-- What this task involves --
According to the review of Handle With Care, how long ago was Josh's wife killed in an auto accident?

====== Extract ======

Speaking practically no English, Ayelet (Charlotte Cohn) is in a jam. She's been traveling in Virginia with Aunt Edna (Carol Lawrence -- yes, that Carol Lawrence) -- when poor Auntie dies. Making matters worse, Edna's corpse disappears after deliveryman Terrence (Sheffield Chastain) watches someone drive off with the truck in which he thoughtlessly left the keys.

Thinking old pal Josh (Jonathan Sale) might help because he's Jewish, Terrence introduces Josh, who hasn't really spoken much Hebrew since his bar mitzvah, to Ayelet -- and on Christmas Eve, no less. It's not love at first sight -- Josh is still mourning his wife killed in an auto accident twenty months earlier. But after much gesticulating and finding words they both know in the two germane languages, Josh and Ayelet develop eyes for each other.

Edna figures in during flashbacks to December 23 when Edna's real reason becomes clear for concentrating on Virginia for Ayelet's maiden voyage to the States. The rationale won't be divulged, but it figures in with dim-witted but lively Terrence's naïve belief that there's a pattern to life -- a conviction Josh refuses to buy.

When all is said -- in English and Hebrew -- and done, Handle With Care, as directed by Karen Carpenter, is an innocuous proposition, but with actors demonstrating the charm and humor these four do, it's curmudgeonly to object.

====== Material provided ======

"rev-vdW-DF2": 673.0, "r²SCAN+rVV10": 598.0, "optB88-vdW": 673.0}, {"member": "O2", "note": "None up to 923 K in RPBE. With shared crowding, none. The cycles already deposit from 573 K in r²SCAN+rVV10 (solid IrO2), and only the favouring of that solid keeps this from counting. How much of it would form wasn't calculated. At 325 °C rev-vdW-DF2 favours solid C after Ir(MeCp)(cod), by 0.92 eV an atom; and IrO2 after O2, by 0.40 eV an atom. The model keeps such atoms on top, for another dose to remove, so a real film may be less pure, or that solid. The precursor's carbon has no sink in the model's main runs, so any that stays shuts the face, and limits the growth by assumption. A lack of deposition by the precursor alone, or a window's upper end, is therefore no sign that it's stable. In the other limit, if its carbon can also become graphite with no barrier, which may be too easy, the precursor alone first goes on depositing at 375 °C in rev-vdW-DF2. Only bare C atoms and chains become graphite, so any other fragments can jam the face, and delay that by over 100 K. IrO2 or IrO3 leaves as fast as its vapour pressure in the model allows at 325 to 650 °C in rev-vdW-DF2; 500 to 650 °C in r²SCAN+rVV10; 325 to 650 °C in optB88-vdW. That rate is an upper bound, and the pressure can be several powers of ten off, so any etching, onset or end of growth there is unsure. Up to 400 °C the film is etched as IrO3 in only some functionals (375 to 400 °C in rev-vdW-DF2; 400 °C in optB88-vdW; 50 to 400 °C in RPBE), so that may be their error. At 50 °C that gas's vapour pressure is about 1e-21 Pa in rev-vdW-DF2, 1e-30 Pa in r²SCAN+rVV10, 1e-22 Pa in optB88-vdW and 1e2 Pa in RPBE.", "rev-vdW-DF2": 573.0, "r²SCAN+rVV10": 598.0, "optB88-vdW": 573.0}, {"member": "O2 and then CH3OH", "note": "None up to 923 K in optB88-vdW and RPBE. With shared crowding, none. At 325 °C rev-vdW-DF2 favours solid C after Ir(MeCp)(cod), by 0.79 eV an atom; and IrO2 after O2, by 0.40 eV an atom; and C after CH3OH, by 0.61 eV an atom. The model keeps such atoms on top, for another dose to remove, so a real film may be less pure, or that solid. The precursor's carbon has no sink in the model's main runs, so any that stays shuts the face, and limits the growth by assumption. A lack of deposition by the precursor alone, or a window's upper end, is therefore no sign that it's stable. In the other limit, if its carbon can also become graphite with no barrier, which may be too easy, the precursor alone first goes on depositing at 375 °C in rev-vdW-DF2. Only bare C atoms and chains become graphite, so any other fragments can jam the face, and delay that by over 100 K. IrO2 or IrO3 leaves as fast as its vapour pressure in the model allows at 325 to 650 °C in rev-vdW-DF2; 500 to 650 °C in r²SCAN+rVV10; 325 to 650 °C in optB88-vdW. That rate is an upper bound, and the pressure can be several powers of ten off, so any etching, onset or end of growth there is unsure. Up to 400 °C the film is etched as IrO3 in only some functionals (350 to 400 °C in rev-vdW-DF2; 375 to 400 °C in optB88-vdW; 50 to 400 °C in RPBE), so that may be their error. At 50 °C that gas's vapour pressure is about 1e-21 Pa in rev-vdW-DF2, 1e-30 Pa in r²SCAN+rVV10, 1e-22 Pa in optB88-vdW and 1e2 Pa in RPBE.", "rev-vdW-DF2": 573.0, "r²SCAN+rVV10": 573.0}, {"member": "O2 and then H2", "note": "None up to 923 K in RPBE. With shared crowding, none. At 325 °C rev-vdW-DF2 favours solid C after Ir(MeCp)(cod), by 0.84 eV an atom; and IrO2 after O2, by 0.40 eV an atom. The model keeps such atoms on top, for another dose to remove, so a real film may be less pure, or that solid. The precursor's carbon has no sink in the model's main runs, so any that stays shuts the face, and limits the growth by assumption. A lack of deposition by the precursor alone, or a window's upper end, is therefore no sign that it's stable. In the other limit, if its carbon can also become graphite with no barrier, which may be too easy, the precursor alone first goes on depositing at 375 °C in rev-vdW-DF2. Only bare C atoms and chains become graphite, so any other fragments can jam the face, and delay that by over 100 K. IrO2 or IrO3 leaves as fast as its vapour pressure in the model allows at 325 to 650 °C in rev-vdW-DF2; 500 to 650 °C in r²SCAN+rVV10; 325 to 650 °C in optB88-vdW. That rate is an upper bound, and the pressure can be several powers of ten off, so any etching, onset or end of growth there is unsure. Up to 400 °C the film is etched as IrO3 in only some functionals (375 to 400 °C in rev-vdW-DF2; 400 °C in optB88-vdW; 50 to 400 °C in RPBE), so that may be their error. At 50 °C that gas's vapour pressure is about 1e-21 Pa in rev-vdW-DF2, 1e-30 Pa in r²SCAN+rVV10, 1e-22 Pa in optB88-vdW and 1e2 Pa in RPBE.", "rev-vdW-DF2": 548.0, "r²SCAN+rVV10": 548.0, "optB88-vdW": 548.0}, {"member": "O2 and then NH3", "note": "None up to 923 K in RPBE. With shared crowding, none. The cycles already deposit from 573 K in r²SCAN+rVV10 (solid C), and only the favouring of that solid keeps this from counting. How much of it would form wasn't calculated. At 325 °C rev-vdW-DF2 favours solid C after Ir(MeCp)(cod), by 0.84 eV an atom; and IrO2 after O2, by 0.40 eV an atom. The model keeps such atoms on top, for another dose to remove, so a real film may be less pure, or that solid. The precursor's carbon has no sink in the model's main runs, so any that stays shuts the face, and limits the growth by assumption. A lack of deposition by the precursor alone, or a window's upper end, is therefore no sign that it's stable. In the other limit, if its carbon can also become graphite with no barrier, which may be too easy, the precursor alone first goes on depositing at 375 °C in rev-vdW-DF2. Only bare C atoms and chains become graphite, so any other fragments can jam the face, and delay that by over 100 K. IrO2 or IrO3 leaves as fast as its vapour pressure in the model allows at 325 to 650 °C in rev-vdW-DF2; 500 to 650 °C in r²SCAN+rVV10; 325 to 650 °C in optB88-vdW. That rate is an upper bound, and the pressure can be several powers of ten off, so any etching, onset or end of growth there is unsure. Up to 400 °C the film is etched as IrO3 in only some functionals (375 to 400 °C in rev-vdW-DF2; 400 °C in optB88-vdW; 50 to 400 °C in RPBE), so that may be their error. At 50 °C that gas's vapour pressure is about 1e-21 Pa in rev-vdW-DF2, 1e-30 Pa in r²SCAN+rVV10, 1e-22 Pa in optB88-vdW and 1e2 Pa in RPBE.", "rev-vdW-DF2": 573.0, "r²SCAN+rVV10": 598.0, "optB88-vdW": 573.0}, {"member": "O3", "note": "None up to 923 K in RPBE. With shared crowding, none. At 350 °C rev-vdW-DF2 favours solid C after Ir(MeCp)(cod), by 0.85 eV an atom; and IrO2 after O3, by 0.95 eV an atom. The model keeps such atoms on top, for another dose to remove, so a real film may be less pure, or that solid. The precursor's carbon has no sink in the model's main runs, so any that stays shuts the face, and limits the growth by assumption. A lack of deposition by the precursor alone, or a window's upper end, is therefore no sign that it's stable. In the other limit, if its carbon can also become graphite with no barrier, which may be too easy, the precursor alone first goes on depositing at 375 °C in rev-vdW-DF2. Only bare C atoms and chains become graphite, so any other fragments can jam the face, and delay that by over 100 K. IrO2 or IrO3 leaves as fast as its vapour pressure in the model allows at 325 to 350 and 425 to 650 °C in rev-vdW-DF2; 500 to 650 °C in r²SCAN+rVV10; 325 to 650 °C in optB88-vdW. That rate is an upper bound, and the pressure can be several powers of ten off, so any etching, onset or end of growth there is unsure. Up to 400 °C the film is etched as IrO3 in only some functionals (400 °C in rev-vdW-DF2; 400 °C in optB88-vdW; 50 to 400 °C in RPBE), so that may be their error. At 50 °C that gas's vapour pressure is about 1e-21 Pa in rev-vdW-DF2, 1e-30 Pa in r²SCAN+rVV10, 1e-22 Pa in optB88-vdW and 1e2 Pa in RPBE. Near or below the simulated amounts of O*, DFT's layers rebuild the face or react, so their saturation is unsure, and a real face may go on reacting.", "rev-vdW-DF2": 573.0, "r²SCAN+rVV10": 598.0, "optB88-vdW": 573.0}, {"member": "O3 and then H2", "note": "None up to 923 K in RPBE. With shared crowding, none. At 325 °C rev-vdW-DF2 favours solid C after Ir(MeCp)(cod), by 0.84 eV an atom; and IrO2 after O3, by 0.97 eV an atom. The model keeps such atoms on top, for another dose to remove, so a real film may be less pure, or that solid. The precursor's carbon has no sink in the model's main runs, so any that stays shuts the face, and limits the growth by assumption. A lack of deposition by the precursor alone, or a window's upper end, is therefore no sign that it's stable. In the other limit, if its carbon can also become graphite with no barrier, which may be too easy, the precursor alone first goes on depositing at 375 °C in rev-vdW-DF2. Only bare C atoms and chains become graphite, so any other fragments can jam the face, and delay that by over 100 K. IrO2 or IrO3 leaves as fast as its vapour pressure in the model allows at 325 to 350 and 425 to 650 °C in rev-vdW-DF2; 500 to 650 °C in r²SCAN+rVV10; 325 to 650 °C in optB88-vdW. That rate is an upper bound, and the pressure can be several powers of ten off, so any etching, onset or end of growth there is unsure. Up to 400 °C the film is etched as IrO3 in only some functionals (400 °C in rev-vdW-DF2; 400 °C in optB88-vdW; 50 to 400 °C in RPBE), so that may be their error. At 50 °C that gas's vapour pressure is about 1e-21 Pa in rev-vdW-DF2, 1e-30 Pa in r²SCAN+rVV10, 1e-22 Pa in optB88-vdW and 1e2 Pa in RPBE.", "rev-vdW-DF2": 548.0, "r²SCAN+rVV10": 548.0, "optB88-vdW": 548.0}, {"member": "chd", "note": "None up to 923 K in rev-vdW-DF2, r²SCAN+rVV10, optB88-vdW and RPBE. The precursor's carbon has no sink in the model's main runs, so any that stays shuts the face, and limits the growth by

======

-- Finished task --
Twenty months earlier.